“In a world where you are invisible, please know that I see you.”
That’s the message 18-year-old volunteer from Germany, Julia Jamila Werner, spread throughout the heart of Apia last week when she handed out small gifts to street vendors and beggars on the streets.
Julia is in Samoa with Projects Abroad. She is working for the Samoa Observer and during her time in Samoa, she has noticed so many young children are hawking goods on the streets.
She has also noticed the growing number of beggars. They are everywhere in Apia, she said.
So she decided to do something about it, especially with Christmas around the corner.
With baking one of her hobbies, she used her talent to spread the love with little messages to the vendors.
The gift parcels were hand crafted carrying pieces of deliciously home made dessert, wrapped carefully in a maroon wrapping paper and finished off with a cute bow.
Each parcel carried a unique hand written letter written by Julia herself and translated in Samoan on the backside courtesy of her host family at Vaitele.
The preparation took days but they went in minutes.
The gesture is Julia’s self-funded project called, “I See You.” It’s a mission to tackle social issues and be part of the solution and not the problem.
The inspiration behind the name “I See You” is because of Julia’s experiences walking the streets of Apia and witnessing first hand how people callously pass street vendors and beggars as if they are not even there.
“ I wanted people to stop for a few seconds and open their eyes because homeless people or street kids, they seem to be quiet but I feel that they scream and people want close their eyes to the problems and to the person and just see their own nice world. I want them to pay attention to those who have less,” she told the Samoa Observer.
Thus, prompted Miss. Werner into action to begin the project. With the support of her host family, she was able to make 50 parcels to deliver to 50 lucky recipients.

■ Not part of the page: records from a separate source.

Simulation summary

crystal & space group & system & method & remark & defect magnetic moment μ in the q = 0 state [μ_B] \\
\hline
hafnium oxide & Pca2$_{1}$, #29 & magnesium-titanium pair ($\mathrm{Mg_{Hf}}$–$\mathrm{Ti_{Hf}}$) & HSE06 & the host may rearrange around Mg_Hf–Ti_Hf(0) & 0 \\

Calculated properties

rev-vdW-DF2 run on the reaction AlI3* → AlI2* + I* on Mo(110) (remark: this method missed its lab check; the barrier may be too low, as DFT didn't follow the whole path; it probably has a faster way to split; no saddle, as the path falls straight to the products; a reactant or product has no intact minimum) finished: apparent barrier along the proposed path, referenced to the gas-phase reactant = -4.33 eV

She ventured unafraid into the dead of the night on late Sunday evening to deliver the parcels to child vendors who are always still roaming the street as well as others who were lingering around about the street of Apia at that late hour.
“Generally I feel pretty safe in Samoa, maybe because I’m used to the European streets,” she said.
“I heard that the parents of the street kids aren’t far away, so I’m not worried about them. I really can’t understand how people can treat kids like this. You should never put the children in that situation.”
Despite the language barrier, the glow and smile that many of the recipients portrayed as they received their presents was enough for Miss. Werner.
“I’m more worried about the homeless people because it takes pretty long until the government reacts. In Germany, everyone gets money and everyone gets a home. You should never be homeless. Here it’s different.”
“I think that, especially the homeless people, need help from those who have more. You don’t need to have a luxurious home, even just a little.”
Julia puts out a call to action for anyone in a position to help.
“It’s like many people see invisible in this world. And I just wanted to say, there are people who care because I care. And for the people who care to stand up. This is no time for you to be quite and wait for other people to do something. You have to do it on your own and its never a bad idea.”